In a recent two-part article in the New York Review of Books, Diane Ravitch has focused on studies of what happens in Finland, where the evaluation of students is made by the teachers, not by state-mandated standardized tests--and only at the end of high school. The nine-year comprehensive school is a "standardized-test-free zone," she writers, one that encourages kids to learn, think, and create.
Of course, what happens in tiny Finland can hardly be comparied to the vast educational-indusutrial complex we have the U.S. A central part of this system, to which I and many of my university colleagues often fault, are the schools of education (teacher training), which have long been held in low esteeem in the academic world.
I remember my own undergraduate experience in St. Louis, where no one was allowed to major in education and take mindless courses to give them tips on how to manage a classroom or design a syllabus. I took a few of these courses for certification and found them generally useless: much theory, little substance.
When I came to Florida to teach full-time, I was shocked to see students being allowed to enroll in the College of Education and major in "math education" or "language education." Why not insist that future teachers major in the subject(s) they intend to teach? This was the message I and many of my colleagues in the arts and sciences promoted.
If you want to teach English, I told my students, learn all you can about literature and writing, not ways to teach them; and get a master's degree, something many states and districts still do not require. They are all for state certification, based on teacher-training courses.
Ravitch's article includes the weakness of most education programs, but they are part of the vast bureaucracy of the educational establishment, along with standardized tests, that never seem to change because so many corporate reformers who speak from business experience rather than from an academic viewpoint support them.
If we are to learn anything from the Finnish experience, it would be to made a radical break with the practices of the past 75 years. It would require master's degrees for teachers and incentives to keep them in the profession. It's too easy to enter teaching in this country and too tempting to leave (low pay) and so up to 50 percent of teachers leave, typically, after the first year or two. Sadly, as Ravitch says, teaching in the public schools has become a revolving door.
The message many students grow up with is: anyone can teach. It's a fall-back position for too many. Let the teachers be skilled professionals in their fields, allowed to test their students' proficiency, rewarded not with threats of state-mandated tests but with good pay based on their performance. Eliminate much of the peripheral nonsense that takes place in public schools, which should model themselves on the private and parochial model where discipline and respect in the classroom are taken for granted.

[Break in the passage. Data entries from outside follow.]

{"compound": "ordered ScTaSn0.75Ge0.25", "space_group": "I4mm", "method": "AM05", "remark": "doubtful: it includes the strain energy of another functional's geometry", "heat of formation [eV/atom]": -0.44}
{"compound": "Hf2TiS3", "space_group": "P-62c", "method": "DFT (r2SCAN)", "heat of formation [eV/atom]": -1.69}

Calculated properties

Ba2Zn3InGa4 in P-4m2 by DFT-r2SCAN => interband ε2 (3 eV) 16, interband ε2 (5 eV) 5.1
Ac2NI3 in C2/m by r2SCAN+rVV10 => field gradient Vzz (N) 2.18 ×10²¹ V/m², field gradient's asymmetry (N) 0.16, quadrupole coupling size (N) 1.08 MHz, highest NQR line (N) 0.851 MHz
La₅ZnSn₂ in I4/mcm by DFT-r2SCAN => volume 31.5 Å³/atom
ordered Hf₀.₅Zr₀.₅P in P3̄m1 by DFT-r2SCAN => unscreened plasma energy of free electrons 3.27 eV, least unscreened plasma energy over polarisations 2.44 eV, lowest plasmon 19.11 eV, plasmonic quality −ε1/ε2 at 633 nm 0.13, sunlight absorbed by an opaque piece 45 %, daylight through a 10 nm film 27 %
SrRhGe₂Si in I4mm by DFT-r2SCAN => field gradient Vzz (Sr) 2.18 ×10²¹ V/m², field gradient's asymmetry (Sr) 0.00, quadrupole coupling size (Sr) 16.1 MHz, highest NQR line (Sr) 2.68 MHz, field gradient Vzz (Rh) -1.50 ×10²¹ V/m², field gradient's asymmetry (Rh) 0.00
Hf₄Cr₄Si₇ in I4/mmm by DFT-r2SCAN => volume 14.9 Å³/atom
RhPd₇Pt₄ in P3̄m1 by DFT-r2SCAN => states at the Fermi level per eV per atom of its element (Rh 4d) 1.68, states at the Fermi level per eV per atom of its element (Pd 4d) 1.51, states at the Fermi level per eV per atom of its element (Pt 5d) 1.43
Na₄Ca₂SiAs₄ in Cc by r2SCAN+rVV10 => volume 24.3 Å³/atom
Au₃In in I4/mmm by DFT-r2SCAN => unscreened plasma energy of free electrons 8.19 eV, least unscreened plasma energy over polarisations 7.56 eV, plasmonic quality −ε1/ε2 at 633 nm 1.4, sunlight absorbed by an opaque piece 21 %, daylight through a 10 nm film 30 %, width of hyperbolic range 0.00 eV
BaSn3S4 in Pm by r2SCAN+rVV10 => calculated least direct gap 1.02 eV, calculated band gap with spin-orbit coupling 0.95 eV
CH₄N₃Rb in Pnma by r2SCAN+rVV10 => calculated least direct gap 4.56 eV
Zr₃RuCu₂ in P4/mmm by DFT-r2SCAN => field gradient Vzz (Ru) -1.62 ×10²¹ V/m², field gradient's asymmetry (Ru) 0.00, quadrupole coupling size (Ru) 18.0 MHz, highest NQR line (Ru) 5.41 MHz, field gradient Vzz (Cu) 1.08 ×10²¹ V/m², field gradient's asymmetry (Cu) 0.00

Within r2SCAN+rVV10 on rev-vdW-DF2 geometries, an ordered monolayer of the alkyne C20H38 (R-C≡CH → RCC* + ½ H2, R = octadecyl) on pristine Cu(100) (4.51 molecules per nm², 2 per cell) (remark: not checked against measurements) is found to have a ΔE<sub>rxn</sub> per molecule (vs uncoated surface + gas, negative if favourable) of -2.83 eV and a surface work function prior to functionalisation of 4.65 eV. Within r2SCAN+rVV10 on rev-vdW-DF2 geometries, an ordered monolayer of the sulfonic acid C4H10O3S (R-SO3H → RSO3* + H*, R = butyl, H* on a surface anion) on clean anatase TiO<sub>2</sub>(101) surface (5.17 molecules per nm², 2 per cell) (remark: not checked against measurements) is found to have a ΔE<sub>rxn</sub> per molecule (vs uncoated surface + gas, negative if favourable) of -1.88 eV. Within r2SCAN+rVV10 on rev-vdW-DF2 geometries, an ordered monolayer of the carboxylic acid C12H24O2 (R-COOH → RCOO* + H*, R = undecyl, H* on a surface anion) on clean monoclinic HfO<sub>2</sub>(-111) (2.29 molecules per nm², 1 per cell) (remark: not checked against measurements) is found to have a ΔE<sub>rxn</sub> per molecule (vs uncoated surface + gas, negative if favourable) of -3.61 eV. An ordered monolayer of the sulfonic acid C8H18O3S (R-SO3H → RSO3* + ½ H2, R = octyl) on pristine W(110) (4.72 molecules per nm², 1 per cell) was studied in r2SCAN+rVV10 on rev-vdW-DF2 geometries (remark: not checked against measurements), where its ΔE<sub>rxn</sub> per molecule (vs uncoated surface + gas, negative if favourable) equals -3.36 eV and its surface work function prior to functionalisation equals 5.02 eV. An ordered monolayer of the silanetriol C11H24O3Si (O-H* + R-Si(OH)3 → O-Si(OH)2R* + H2O, R = undec-10-enyl) on α-quartz SiO2(0001) with 9.7 geminal silanols per nm² (4.87 molecules per nm², 1 per cell) was studied in r2SCAN+rVV10 on rev-vdW-DF2 geometries (remark: not checked against measurements; the silanes aren't cross-linked; includes a rearrangement of the surface), where its ΔE<sub>rxn</sub> per molecule (vs uncoated surface + gas, negative if favourable) equals -1.33 eV. An ordered monolayer of the phosphonic acid C2H7O3P (R-PO(OH)2 → RPO3H* + H*, R = ethyl, H* on a surface anion) on alpha-phase Al<sub>2</sub>O<sub>3</sub> with a clean exposed (0001) plane (2.56 molecules per nm², 1 per cell) was studied in BEEF-vdW on rev-vdW-DF2 geometries (remark: not checked against measurements; protons moved, so the layer isn't quite the equation's product; includes a rearrangement of the surface), where its ΔE<sub>rxn</sub> per molecule (vs uncoated surface + gas, negative if favourable) equals -4.18 eV. Within BEEF-vdW on rev-vdW-DF2 geometries, an ordered monolayer of the phosphonic acid C18H39O3P (R-PO(OH)2 → RPO3H* + ½ H2, R = octadecyl) on pristine Mo(110) (4.09 molecules per nm², 2 per cell) (remark: not checked against measurements) is found to have a ΔE<sub>rxn</sub> per molecule (vs uncoated surface + gas, negative if favourable) of -3.27 eV and a surface work function prior to functionalisation of 4.80 eV. Within BEEF-vdW on rev-vdW-DF2 geometries, an ordered monolayer of the phosphonic acid C6H7O3P (R-PO(OH)2 → RPO3* + H2, R = phenyl) on bare TiN(100) (3.2 molecules per nm², 2 per cell) (remark: not checked against measurements) is found to have a ΔE<sub>rxn</sub> per molecule (vs uncoated surface + gas, negative if favourable) of -3.06 eV and a surface work function prior to functionalisation of 3.14 eV.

Simulation summary

SnZnKCs in Ama2, #40
functional: r2SCAN
hole effective mass (harmonic mean over directions): 1.470 m_0

Bi₃Sr₄LiO₁₂ in Im3̄m, #229
functional: mBJ
hole effective mass (harmonic mean over directions): 1.300 m_0

SnHf₂S₄Se₂ in Cm, #8, two-dimensional structure, 2L
functional: LDA
hole effective mass (harmonic mean over directions): 0.337 m_0

Pt₂SnSe₆ in P3̄1m, #162, two-dimensional structure, 1 ML
functional: LDA
remark: doubtful
hole effective mass (harmonic mean over directions): 0.798 m_0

First-principles data

cinnabar-type HgSe in P3_221, No. 154, (11-20)-plane biaxial strain: -1.5% / r2SCAN+D3(BJ) / softest optical mode frequency at q = 0 (negative if unstable): 31.21 cm⁻¹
Simulation summary

formula	symmetry	case	theory	remark	result	lab value
BiBr<sub>6</sub>V	-	2D sheet	DFT (PBE)	-	largest atomic spin magnetic moment 1.931 Bohr magnetons	-
MoNi	R-3m	-	MACE-MPA-0 (machine-learned potential)	doubtful: the cell is unstable against strain in DFT	arithmetic mean of the Voigt and Reuss shear moduli 36.40 GPa; Hill Young's modulus E<sub>H</sub> 103.2 GPa; C<sub>11</sub> 286.0 GPa; C<sub>12</sub> 220.6 GPa; C<sub>13</sub> 127.8 GPa; C<sub>33</sub> 364.1 GPa	-
NbO<sub>6</sub>Rb<sub>2</sub>Ta	Fm-3m	-	DFT-LDA	-	mean atomic volume 13 Å³/atom	-
AlB<sub>2</sub>Fe<sub>2</sub> MAB phase	-	-	DFT (PBEsol)	-	volumetric mass density 5.927 g/cm³; mean nearest-neighbor separation 2.001 angstrom; lattice parameter a 2.901 angstrom; unit cell dimension b 11.01 angstrom; cell parameter along the c axis 2.813 angstrom; mean distance between the iron site and the 6 closest atoms 2.134 angstrom	a = 2.917, b = 11.033, c = 2.866 Å (single crystal, 293 K, single-crystal X-ray diffraction, on the paper's own axes)
AlCoCu	Pm	P = 2.5 GPa	DFT (PBE)	-	magnetic moment 0.2 μ_B/atom	-
AsIn<sub>6</sub>P<sub>5</sub>	C222	(001)-plane biaxial strain: -2.4%	r2SCAN meta-GGA	-	lattice parameter a 5.797 angstrom; unit cell dimension b 17.38 angstrom; cell parameter along the c axis 6.091 angstrom; volumetric mass density 4.972 g/cm³; mean nearest-neighbor separation 2.545 angstrom; shortest In nearest-neighbour distance 2.539 angstrom	-
rock-salt lanthanum monosulphide	Fm-3m	-	DFT (PBEsol)	-	mean atomic volume 24 Å³/atom	volume = 24.24 Å³/atom (diffraction)
Co<sub>9</sub>Mg<sub>5</sub>P<sub>7</sub>	P-6	-1% strain applied along the [0001] axis	PET-OMat-S (machine-learned potential)	-	mean atomic volume 13 Å³/atom	-
Rb2FeV2O7	P-421m	-	r2SCAN meta-GGA	-	largest atomic spin magnetic moment 3.610 Bohr magnetons	-
CaLiP	P-62m	(0001)-plane biaxial strain: +1%	PET-OMAD-S+D3(BJ) (machine-learned potential)	-	strain energy 1.152 meV atom⁻¹; average in-plane stress (tensile positive) 1.027 GPa	-
GeSi	Imm2	-	DFT (PBEsol)	-	mean atomic volume 21 Å³/atom	-
Co<sub>2</sub>HfMoSi<sub>2</sub>	Pmc2<sub>1</sub>	-	DFT (PBE)	-	volumetric mass density 9.215 g/cm³; mean nearest-neighbor separation 2.393 angstrom; lattice parameter a 3.688 angstrom; unit cell dimension b 7.049 angstrom; cell parameter along the c axis 6.217 angstrom; mean distance between the molybdenum site and the 16 closest atoms 2.888 angstrom	-
sphene (calcium titanosilicate)	C2/c	-	DFT-LDA	-	mean atomic volume 11 Å³/atom	volume = 12.44 Å³/atom (diffraction)
BiGeS<sub>4</sub>Sb	I-4m2	-	DFT (PBEsol)	-	mean atomic volume 23 Å³/atom	-
SnGeSi2O8	C2	+2% uniaxial strain along [100]	DFT (PBE)	-	effective mass of electrons 0.61 m_e	-
PdPtSi<sub>2</sub>	Pmc2<sub>1</sub>	-	DFT-LDA	-	volumetric mass density 10.20 g/cm³; mean nearest-neighbor separation 2.414 angstrom	-
SnSi3O8	Cmmm	-1.6% uniaxial strain along [001]	PET-OMat-S (machine-learned potential)	-	strain energy 3.516 meV atom⁻¹; longitudinal stress in uniaxial tension (+) or compression (−) -7.843 GPa	-
zirconium titanate	C2/m	-	PET-OMat-S (machine-learned potential)	-	mean atomic volume 14 Å³/atom	-
CMo<sub>2</sub>P<sub>3</sub>Ru<sub>2</sub>	P3m1	(0001)-plane biaxial strain: +2.25%	PET-MAD-S 1.6 (machine-learned potential)	-	mean atomic volume 13 Å³/atom	-
2H-carborundum	-	starting from the wurtzite structure	DFT (PBEsol)	doubtful: it includes the strain energy of another functional's geometry	heat of formation -0.3 eV/atom	SiC (β, cubic, F-43m): formation enthalpy = -65.3 kJ/mol (298 K)
Ga<sub>4</sub>InN<sub>5</sub>	I-4m2	-	DFT (PBEsol)	-	volumetric mass density 6.356 g/cm³; mean nearest-neighbor separation 1.972 angstrom; lattice parameter a 3.240 angstrom; cell parameter along the c axis 23.09 angstrom; mean distance between the nitrogen site and the 4 closest atoms 1.991 angstrom	-
PtO2	-	sheet, +0.8% biaxial strain in its plane	PW91	-	ionization potential (IP) 7.2 eV	-
AsTe	Fm-3m	+1.6% strain applied along the [111] axis	PBE+D3	without LO-TO splitting	top zone-centre optical mode 141 1/cm	-
Ge<sub>2</sub>Hf<sub>5</sub>Si<sub>6</sub>W<sub>3</sub>	Pmm2	-2.4% strain applied along the [010] axis	DFT (PBEsol)	-	computed E<sub>gap</sub> 0.0 eV	-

DFT results

Task: estimate the DFT (r2SCAN) result for a C-on-O substitution in monoclinic HfO₂ (remark: the host may rearrange around C_O(+6); C_O(+6) may not be converged).
Answer: metastable transition level above valence band (+6/+5) 1.94 eV

Q: What does hybrid DFT (HSE06) give for a defect pair of a Sb-on-Si substitution and interstitial H in zincblende Si₀.₅Ge₀.₅ (space group F4̄3m) (alloy in an ordered configuration) (remark: Sb_Si–H_i can rearrange into a lower defect)?
A: The metastable transition level above valence band (+2/+1) is 0.49 eV and the metastable transition level below conduction band (+2/+1) is 0.61 eV.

All this is easy to pontificate about, but changes can occur if we eliminiate much of the political interference and allow teachers the freedom to do their real job: to educate each student to the best of his or her ability. This does not include teaching to the test, which is what I see throughout Florida, where students live in annual fear of the FCAT, the state-mandated evaluation exam--seen as a panacea for learning but in fact a simplistic solution to a complex problem.